To say that the real estate market has gone through some rapid shifts over the last couple of years would be a massive understatement. Right now, mortgage interest rates have more than doubled in the last year alone, which is giving would-be buyers pause and sending them scrambling for ways to save.
Cue the return of the “balloon” mortgage. While less popular than they were before the housing market crashed in 2008, they still exist – and the fact that mortgage rates are currently so high has potential buyers looking at them once more.
What’s a balloon mortgage?
Most mortgages amortize the principal and interest of a loan over 15 or 30 years, so that you make fixed monthly payments the entire time.

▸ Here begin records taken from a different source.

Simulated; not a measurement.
{"formula": "GaOF", "space_group": "Pmmn", "property": "orbital make-up of the electronic states", "method": {"name": "r²SCAN+rVV10, with Löwdin's projections of the states", "program": "our DFT code", "known_error": "In our tests on 61 crystals, our DFT code and VASP agreed within 0.05 eV on a centre and 1 point on a share nine times in ten, but another choice of orbitals often changes a share by 10 to 60% of itself, and typically moves a centre by 0.1 eV, or by 0.3 for an early metal's d and 0.7 for a metal's p."}, "notes": ["Our DFT code projects the states on free atoms' orbitals, made orthogonal by Löwdin's method, and our own script averages over energy, so counts and shares are approximate.", "A shell's centre is the mean energy of the middle 80% of its filled states, over all its element's atoms, and its marks are the means around their 10% and 90% points. Its count includes its share of the bonds, so a formally empty shell has one too.", "What a shell has below the lowest energy that is counted, as in the 2s bands of N, O and F, is left out, so its count can be short.", "Energies are from the valence-band top, and states are counted down to −12 eV, or −17 for Ga 4s. A shell may have gaps between its marks, so its centre is a mean and needn't be a level. Weight in a distant band can pull a mark far out, and the centre too.", "The shares of the highest filled and the lowest empty state are means over any states that are degenerate with them. Those within 0.3 eV can differ, since a flatter band nearby can outweigh that state.", "The rest of the states lies in shells that aren't named, such as most elements' outer s, or in no orbital, as between the atoms.", "The remaining notes are on the crystal's structure and ground state.", "The gap in r²SCAN+rVV10 is typically 20 to 30% too narrow, by our tests."], "caution": "The crystal's structure or ground state is in some doubt; see the notes after the results.", "structure": {"origin_choice": 2, "cell": {"a": 2.99, "b": 3.767, "c": 5.652}, "sites": [["Ga", "2a", 0.25, 0.25, 0.1579], ["O", "2b", 0.25, 0.75, 0.0873], ["F", "2b", 0.25, 0.75, 0.6277]], "relaxed_in": "r²SCAN+rVV10", "starting_structure": "a guess, made by putting other elements into a known structure and scaling its cell"}, "values": {"filled_shells": {"Ga 4s": {"electrons_per_atom": 0.5, "centre_eV": -5.92, "lower_mark_eV": -6.9, "upper_mark_eV": -3.1}, "Ga 4p": {"electrons_per_atom": 0.6, "centre_eV": -3.9, "lower_mark_eV": -5.4, "upper_mark_eV": -1.5}, "O 2p": {"electrons_per_atom": 4.9, "centre_eV": -2.22, "lower_mark_eV": -5.6, "upper_mark_eV": -0.5}, "F 2p": {"electrons_per_atom": 5.5, "centre_eV": -3.62, "lower_mark_eV": -5.6, "upper_mark_eV": -1.9}}, "shares_within_0.3_eV_of_the_valence_band_top_percent": {"O 2p": 94, "F 2p": 2, "Ga 4p": 1, "the rest": 3}, "shares_within_0.3_eV_of_the_conduction_band_bottom_percent": {"Ga 4s": 62, "Ga 4p": 7, "F 2p": 5, "O 2p": 2, "the rest": 24}, "shares_of_the_highest_filled_state_percent": {"O 2p": 98, "the rest": 1}, "shares_of_the_lowest_empty_state_percent": {"Ga 4s": 67, "F 2p": 4, "Ga 4p": 4, "the rest": 24}}, "ground_state": {"method": "r²SCAN+rVV10", "program": "our DFT code", "energy_above_hull_meV_per_atom": 64, "magnetic_order": "none"}, "notes_on_the_results": {"notes": ["The remaining notes are on the crystal's structure and ground state.", "The crystal's relaxation moved far from the starting structure.", "Another structure of this formula, one from OQMD in space group P4_12_12, lies 48 meV per atom below the crystal."]}, "run_times": {"this_property": ["Our DFT code, r²SCAN+rVV10 single point with density of states (6 atoms, 315 k-points, 2,850-point k-mesh for the density of states): 8 s on 16 vCPUs (AMD EPYC)."]}}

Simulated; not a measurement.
{"formula": "Na3ZnH5", "space_group": "I4/mcm", "property": "Bader charges", "method": {"name": "r²SCAN, with Bader's analysis of the density", "program": "our DFT code", "known_error": "In our tests on over 100 crystals, our DFT code's and VASP's mean charges of an element differed by 0.01 e in the median, and by about 0.3 e at most, in perchlorates, where our DFT code's match a calculation with all the electrons."}, "notes": ["Sites are numbered by element in the order of the structure's list, and are given only where an element's atoms differ by 0.05 e or more.", "A Bader charge is not an oxidation state: in a salt it's usually smaller, and in an alloy it also counts how the atoms share the space.", "Our own script averages the atoms' charges, and gives any maximum of the density on a bond between two like atoms of a non-metal or metalloid to those atoms.", "The remaining notes are on the crystal's structure and ground state.", "The gap in r²SCAN is typically 20 to 30% too narrow, by our tests."], "structure": {"cell": {"a": 6.613, "c": 10.088}, "sites": [["Na", "4a", 0, 0, 0.25], ["Na", "8h", 0.1811, 0.6811, 0], ["Zn", "4b", 0, 0.5, 0.25], ["H", "4c", 0, 0, 0], ["H", "16l", 0.1375, 0.6375, 0.3473]], "relaxed_in": "r²SCAN", "starting_structure": "a calculated one from the Alexandria database"}, "values": {"mean_charges_e": {"Na": 0.86, "Zn": 0.54, "H": -0.62}, "charges_of_unlike_sites_e": {"H1": -0.82, "H2": -0.57}, "mean_basin_volumes_Å3": {"Na": 9.6, "Zn": 16.7, "H": 12.9}}, "ground_state": {"method": "r²SCAN", "program": "our DFT code", "energy_above_hull_meV_per_atom": 8, "magnetic_order": "none"}, "run_times": {"this_property": ["Our DFT code, r²SCAN single point with Bader charges (18 atoms, 200 k-points): 6 s on 4 vCPUs (AMD EPYC)."]}}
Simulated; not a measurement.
{"formula": "BaMgGeS4", "space_group": "P2_1/m", "property": "electric field gradients and quadrupole couplings", "method": {"name": "r²SCAN+rVV10", "program": "dft", "known_error": "In our tests on 74 crystals, 83 quadrupole couplings of various elements lay typically 10% from the measured ones, and within 25% four times in five, though small ones can be far off."}, "notes": ["The gradients are for atoms at rest. Vzz is the tensor's principal value of largest size. A coupling is the size of eQVzz/h, for the isotope's tabulated quadrupole moment Q (Stone, IAEA, INDC(NDS)-0833, 2021). A site's number counts its element's sites in the structure's order.", "The remaining notes are on the crystal's structure and ground state.", "The gap in r²SCAN+rVV10 is typically 20 to 30% too narrow, by our tests."], "caution": "Some of these results are doubtful; see the notes after them.", "values": {"sites": {"Ba": {"Vzz_1e21_V_per_m2": -4.07, "asymmetry": 0.38, "isotope": "137Ba", "quadrupole_coupling_size_MHz": 23.2, "highest_NQR_line_MHz": 11.9}, "Mg": {"Vzz_1e21_V_per_m2": -1.08, "asymmetry": 0.78, "Vzz_axis": "at 21° to its shortest bond (to S)", "isotope": "25Mg", "quadrupole_coupling_size_MHz": 5.19, "highest_NQR_line_MHz": 1.42}, "Ge": {"Vzz_1e21_V_per_m2": -3.95, "asymmetry": 0.91, "isotope": "73Ge", "quadrupole_coupling_size_MHz": 18.7, "highest_NQR_line_MHz": 2.9}, "S1": {"Vzz_1e21_V_per_m2": 16.2, "asymmetry": 0.53, "isotope": "33S", "quadrupole_coupling_size_MHz": 27.2, "highest_NQR_line_MHz": 14.2}, "S2": {"Vzz_1e21_V_per_m2": 14.3, "asymmetry": 0.08, "isotope": "33S", "quadrupole_coupling_size_MHz": 23.9, "highest_NQR_line_MHz": 12.0}, "S3": {"Vzz_1e21_V_per_m2": 12.2, "asymmetry": 0.12, "isotope": "33S", "quadrupole_coupling_size_MHz": 20.4, "highest_NQR_line_MHz": 10.2}}}, "structure": {"cell": {"a": 6.119, "b": 6.819, "c": 8.376, "beta": 105.5}, "sites": [["Ba", "2e", 0.2375, 0.25, 0.0604], ["Mg", "2e", 0.1613, 0.25, 0.5135], ["Ge", "2e", 0.7696, 0.25, 0.6802], ["S", "2e", 0.5223, 0.25, 0.4395], ["S", "2e", 0.6609, 0.25, 0.9086], ["S", "4f", 0.0261, 0.0074, 0.7102]], "relaxed_in": "r²SCAN+rVV10", "starting_structure": "a calculated one from the Alexandria database"}, "ground_state": {"method": "r²SCAN+rVV10", "program": "dft", "energy_above_hull_meV_per_atom": 84, "magnetic_order": "none"}, "notes_on_the_results": {"notes": ["Where the asymmetry is near 1, Vzz's sign and axis say little.", "The remaining notes are on the crystal's structure and ground state.", "Another structure of this formula, one built by analogy with a form of BaCdGeS₄, in space group Fdd2, lies 74 meV per atom below the crystal."]}, "run_times": {"this_property": ["r²SCAN+rVV10 single point with electric field gradients (14 atoms, 120 k-points): 9 s on 16 vCPUs (AMD EPYC)."]}}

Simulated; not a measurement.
{"formula": "FeF3", "space_group": "R-3", "property": "band gap", "method": {"name": "HSE06, without phonons or spin–orbit coupling", "program": "dft", "known_error": "In our tests on 44 magnetic insulators of 3d metals, HSE06 missed the measured gap, mostly an edge of absorption, by 0.7 eV on average, and was usually too wide."}, "notes": ["HSE06's band edges were sought on its k-mesh, at points where the ground state's bands lie at or near their edges, and where its own levels pointed to a narrower gap. So a place that symmetry doesn't fix is usually taken from those bands, and is only rough.", "Excitations within a partly filled d shell can absorb light far below this gap.", "Coordinates of k are in the reciprocal axes of the conventional cell.", "The remaining notes are on the crystal's structure and ground state.", "r²SCAN+U+rVV10 can choose the wrong magnetic order, or give one to a crystal that really has none."], "structure": {"cell": {"a": 5.261, "c": 13.328}, "sites": [["Fe", "6c", 0, 0, 0.1681], ["F", "18f", 0.0015, 0.3775, 0.5773]], "relaxed_in": "r²SCAN+U+rVV10 (U = 2.5 eV on Fe)", "starting_structure": "a calculated one from the Open Quantum Materials Database"}, "values": {"band_gap_eV": 5.17, "gap_type": "indirect, but nearly direct", "valence_top_at": "near k = (0, 0, 0.47)", "conduction_bottom_at": "zone-boundary point k = (0, 0, 1.5)", "least_direct_gap_eV": 5.18, "least_direct_gap_at": "near k = (0, 0, 0.47)", "sizes_of_the_largest_moments_within_atomic_spheres_μB": {"Fe": 4.12}}, "measured": ["Measured on FeF3 (pyrochlore, Fd-3m): ordered moment 3.32 μB (for Fe, neutron diffraction).", "Measured on FeF3 (Fd-3m): ordered moment 3.32 μB (for Fe, by neutron scattering)."], "ground_state": {"method": "r²SCAN+U+rVV10", "program": "dft", "energy_above_hull_meV_per_atom": 124, "band_gap_eV": 3.84, "magnetic_order": "antiferromagnetic"}, "notes_on_the_results": {"notes": ["The remaining notes are on the crystal's structure and ground state.", "The crystal lies 124 meV per atom above another structure of this formula, a measured one (COD 1000476) in space group R-3c."]}, "run_times": {"this_property": ["HSE06 single point with band energies (8 atoms, 4×4×4 k-mesh, bands at 1 k-point, spin-polarised): 17 s on 16 vCPUs (Intel Xeon)."]}}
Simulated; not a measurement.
{"formula": "ZrTi2InN", "space_group": "P4/mmm", "property": "Bader charges", "method": {"name": "r²SCAN, with Bader's analysis of the density", "program": "our DFT code", "known_error": "In our tests on over 100 crystals, our DFT code's and VASP's mean charges of an element differed by 0.01 e in the median, and by about 0.3 e at most, in perchlorates, where our DFT code's match a calculation with all the electrons."}, "notes": ["A Bader charge is not an oxidation state: in a salt it's usually smaller, and in an alloy it also counts how the atoms share the space.", "Our own script averages the atoms' charges, and gives any maximum of the density on a bond between two like atoms of a non-metal or metalloid to those atoms.", "Electrons between the atoms, as in an electride, count as an atom's unless the density has a maximum there."], "caution": "The crystal's structure or ground state is in some doubt; see the notes after the results.", "values": {"mean_charges_e": {"Zr": 1.28, "Ti": 1.13, "In": -1.49, "N": -2.05}, "mean_basin_volumes_Å3": {"Zr": 15.2, "Ti": 12.4, "In": 27.6, "N": 12.3}}, "structure": {"cell": {"a": 4.173, "c": 4.59}, "sites": [["Zr", "1a", 0, 0, 0], ["Ti", "2e", 0, 0.5, 0.5], ["In", "1c", 0.5, 0.5, 0], ["N", "1b", 0, 0, 0.5]], "relaxed_in": "r²SCAN", "starting_structure": "a calculated one from the Alexandria database"}, "ground_state": {"method": "r²SCAN", "program": "our DFT code", "energy_above_hull_meV_per_atom": 59, "magnetic_order": "antiferromagnetic"}, "notes_on_the_results": {"notes": ["The remaining notes are on the crystal's structure and ground state.", "Only some starts reach its moments, and DFT often gives such a metal moments that the real one lacks, so this one's may not be real."]}, "run_times": {"this_property": ["Our DFT code, r²SCAN single point with Bader charges (10 atoms, 576 k-points, spin-polarised): 52 s on 16 vCPUs (AMD EPYC)."]}}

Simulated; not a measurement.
{"formula": "LiFeSi2O6", "space_group": "C2/c", "property": "magnetocrystalline anisotropy and orbital moments", "method": {"name": "r²SCAN with spin–orbit coupling, by second variation with a local stand-in for r²SCAN's exchange–correlation kernel in the spins' response", "program": "dft", "known_error": "On insulators with first-row d³ or high-spin d⁵ ions in our tests, it missed the measured anisotropy by up to 0.35 meV per magnetic atom."}, "notes": ["Orbital moments are means over a site's atoms, within atomic spheres, in second variation, and positive where parallel to the atom's spin.", "The finest k-mesh has 288 points, with 226 empty bands and a smearing of 0.05 eV.", "The anisotropy is for 0 K, and includes the dipolar energy. We haven't tested the orbital moments against measurements.", "An element's sites are numbered as they come in the structure.", "The remaining notes are on the crystal's structure and ground state.", "In our tests on oxides, the gap in r²SCAN with a U missed measured ones by 0.5 eV on average, and was about as often too wide as too narrow.", "r²SCAN+U can choose the wrong magnetic order, or give one to a crystal that really has none."], "caution": "Some of these results are doubtful; see the notes after them.", "values": {"anisotropy_constant_MJ_per_m3": 0.21, "anisotropy_energy_meV_per_magnetic_atom": 0.14, "easy_axis": "[0.05 0 1]", "hard_axis": "[1 0 0.48]", "direction_is_clear_of_the_known_error": false, "orbital_moments_μB": {"spins along [0.05 0 1]": {"Fe": 0.011}, "spins along b": {"Fe": 0.01}}}, "structure": {"cell": {"a": 9.673, "b": 8.712, "c": 5.302, "beta": 110.26}, "sites": [["Li", "4e", 0, 0.2488, 0.25], ["Fe", "4e", 0, 0.6025, 0.25], ["Si", "8f", 0.2025, 0.0894, 0.7336], ["O", "8f", 0.1169, 0.4145, 0.1498], ["O", "8f", 0.1316, 0.2575, 0.666], ["O", "8f", 0.1441, -0.0044, 0.4506]], "relaxed_in": "r²SCAN+U (U = 2.5 eV on Fe)", "starting_structure": "a measured one from the Crystallography Open Database"}, "ground_state": {"method": "r²SCAN+U", "program": "dft", "energy_above_hull_meV_per_atom": 0, "magnetic_order": "antiferromagnetic"}, "notes_on_the_results": {"notes": ["In the calculated order, spins are parallel out to 3.20 Å, and opposed in half of the Fe–Fe pairs at 5.30 Å and in all at 6.51 Å. The real crystal's pattern can be another.", "Spin–orbit coupling is added to the collinear state by second variation. In r²SCAN the spin moments within atomic spheres are Fe ±3.91, O1 ±0.14, O2 ±0.13 μB. This calculation leaves out the U, so its moments and gap differ from the ground state's. Without spin–orbit coupling, and on a rough k-mesh, the gap is about 2.1 eV.", "The easiest direction comes out as [0.05 0 1]. Spins along b cost 0.138 meV per magnetic atom more, and along [1 0 0.48], the hardest, 0.160. The barrier between the first two is K = 0.211 MJ/m³. In our tests on insulators semilocal functionals have missed by as much as this K, so which direction is easiest is in some doubt.", "In meV per magnetic atom, the energy along b less that along [0.05 0 1] is made of +0.067 from spin–orbit coupling in second variation and +0.071 from the dipolar fields of every atom's moment, an anion's too (without a sample's shape). Half the change in each element's spin–orbit energy is Li +0.000, Fe +0.070, Si −0.002, O −0.002. That splits what two elements cause together equally between them, and would add up to the first part if second order were exact."]}, "run_times": {"this_property": ["r²SCAN single point with force-theorem magnetic anisotropy, 2 runs (40 atoms, 36 k-points, spin-polarised): 88 s and 32 min (288-point k-mesh for the non-self-consistent bands) on 16 vCPUs (AMD EPYC).", "pymatgen, Ewald sums of magnetic dipoles: 1 s on 4 vCPUs (Intel Xeon).", "Together these used 8.8 vCPU-hours."]}}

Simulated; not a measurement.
{"formula": "Rb(HF)(H2PO4)", "space_group": "Pna2_1", "property": "Bader charges", "method": {"name": "r²SCAN, with Bader's analysis of the density", "program": "our DFT code", "known_error": "In our tests on over 100 crystals, our DFT code's and VASP's mean charges of an element differed by 0.01 e in the median, and by about 0.3 e at most, in perchlorates, where our DFT code's match a calculation with all the electrons."}, "notes": ["Sites are numbered by element in the order of the structure's list, and are given only where an element's atoms differ by 0.05 e or more.", "A Bader charge is not an oxidation state: in a salt it's usually smaller, and in an alloy it also counts how the atoms share the space.", "Our own script averages the atoms' charges, and gives any maximum of the density on a bond between two like atoms of a non-metal or metalloid to those atoms.", "The remaining notes are on the crystal's structure and ground state.", "The gap in r²SCAN is typically 20 to 30% too narrow, by our tests."], "values": {"mean_charges_e": {"Rb": 0.92, "H": 0.69, "P": 3.88, "O": -1.52, "F": -0.81}, "charges_of_unlike_sites_e": {"H1": 0.67, "H2": 0.73, "H3": 0.67, "O1": -1.55, "O2": -1.49, "O3": -1.5, "O4": -1.53}, "mean_basin_volumes_Å3": {"Rb": 26.2, "H": 1.2, "P": 2.9, "O": 18.0, "F": 19.4}}, "structure": {"cell": {"a": 9.032, "b": 4.628, "c": 11.954}, "sites": [["Rb", "4a", 0.1544, 0.1307, 0], ["H", "4a", 0.1025, 0.8644, 0.2923], ["H", "4a", 0.1027, 0.2493, 0.595], ["H", "4a", 0.214, 0.6801, 0.7909], ["P", "4a", 0.0222, 0.4221, 0.2552], ["O", "4a", 0.0249, 0.4695, 0.6421], ["O", "4a", 0.0988, 0.6645, 0.3273], ["O", "4a", 0.1135, 0.673, 0.8292], ["O", "4a", 0.1287, 0.1684, 0.2474], ["F", "4a", 0.1579, 0.0996, 0.5492]], "relaxed_in": "r²SCAN", "starting_structure": "a measured one from the Crystallography Open Database"}, "ground_state": {"method": "r²SCAN", "program": "our DFT code", "energy_above_hull_meV_per_atom": 0, "magnetic_order": "none"}, "run_times": {"this_property": ["Our DFT code, r²SCAN single point with Bader charges (40 atoms, 72 k-points): 20 s on 16 vCPUs (AMD EPYC)."]}}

With a balloon mortgage, you commonly only pay the monthly interest on the loan (which can be calculated according to that customary 15-30 year schedule) and nothing toward the principal. Some balloon mortgages even allow you to pay nothing at all for a year or so.
So, what’s the catch? Well, the entire balance of the loan becomes due in one lump sum after a fixed period of time, whether that’s a year, three years or even seven.
Why would people choose a balloon mortgage?
Coming up with a lump-sum payment that potentially runs into the hundreds of thousands of dollars all at once doesn’t really appeal to anybody, so why do people use balloon mortgages?
Well, many people are banking on interest rates dropping in the near future, which would allow you to refinance your home at a reasonable cost before the balloon payment comes due. Others are hoping to improve their credit before that time and save up for a hefty downpayment, which can also allow you to refinance into a conventional loan.
Obviously, the biggest danger of a balloon mortgage is that things simply won’t go as you anticipate. Interest rates could go even higher. Property rates could fall, putting you upside-down in your loan. You could run into unexpected financial problems and be unable to save anything at all.
When you’re buying a home, it’s wise to consider all the possibilities. It’s also wise to make sure that you have experienced legal guidance to review any contracts so that you know exactly what you’re getting.